The task:
Only lines with the word "atom" belong in the answer; copy them from the records below.

= = = = =

{"formula": "tetragonal As1 K3 S4", "sg": "I-42m, tetragonal", "xc": "r²SCAN", "computed direct band gap [eV]": 2.653}
{"formula": "tetragonal Hf1 O6 Si1 Zr1", "sg": "I4mm, tetragonal", "case": "in the HfZrTiO6 lattice", "xc": "r²SCAN", "remark": "doubtful", "reciprocal of the direction-averaged inverse hole effective mass [m_e]": 1.053}
{"formula": "cubic Cl4 Si1", "sg": "I-43m, cubic", "case": "at 1.5 GPa", "xc": "PBEsol+D3(BJ)", "computed E_g [eV]": 5.32}
{"formula": "rhombohedral C6 Nb5 Ta1", "sg": "R32, rhombohedral", "case": "(0001) in-plane biaxial strain of -1.5%, no out-of-plane cell relaxation", "xc": "PET-MAD-S 1.6 (machine-learned potential)", "strain energy E_s [meV/atom]": 12.70, "mean in-plane normal stress in the tension-positive convention [GPa]": -10.89}
{"formula": "rhombohedral Co3 S2 Sn2", "sg": "R-3m, rhombohedral", "case": "(10-10) in-plane biaxial strain of -1.5%, no out-of-plane cell relaxation", "xc": "GGA-PBEsol", "average nearest-neighbor distance ⟨d_NN⟩ [Å]": 2.264, "shortest Sn nearest-neighbour distance [Å]": 2.605, "longest Sn bond length in the first coordination shell [Å]": 2.770}
{"formula": "monoclinic Ag1 Ge2 H6 K1", "sg": "Pm, monoclinic", "xc": "PET-OMat-S (machine-learned potential)", "volume per atom [Å³/atom]": 18.8}
{"formula": "Cu2HgSnSeS2Te", "sg": "Cm", "xc": "GGA-PBEsol", "remark": "without LO-TO splitting", "maximum zone-center phonon frequency (no LO-TO splitting) [cm^-1]": 293}
{"formula": "Ni2SiO4 spinel", "case": "at 5 GPa", "xc": "HSE", "lattice parameter a [Å]": 7.991, "theoretical density [g/cm^3]": 5.452, "average nearest-neighbor distance ⟨d_NN⟩ [Å]": 1.761, "shortest O nearest-neighbour distance [Å]": 1.647, "longest O bond length in the first coordination shell [Å]": 1.647, "ΔV/V [%]": -2.106, "expt.": "Ni2SiO4 (Fd-3m) at ambient pressure: a = 8.044 Å (single crystal, 296 K, single-crystal X-ray diffraction at 23 C); Ni2SiO4 (spinel, Fd-3m) at ambient pressure: density = 5.35 g/cm³ (298 K, X-ray)"}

= = = = =

Problem solution:
{"formula": "rhombohedral C6 Nb5 Ta1", "sg": "R32, rhombohedral", "case": "(0001) in-plane biaxial strain of -1.5%, no out-of-plane cell relaxation", "xc": "PET-MAD-S 1.6 (machine-learned potential)", "strain energy E_s [meV/atom]": 12.70, "mean in-plane normal stress in the tension-positive convention [GPa]": -10.89}
{"formula": "monoclinic Ag1 Ge2 H6 K1", "sg": "Pm, monoclinic", "xc": "PET-OMat-S (machine-learned potential)", "volume per atom [Å³/atom]": 18.8}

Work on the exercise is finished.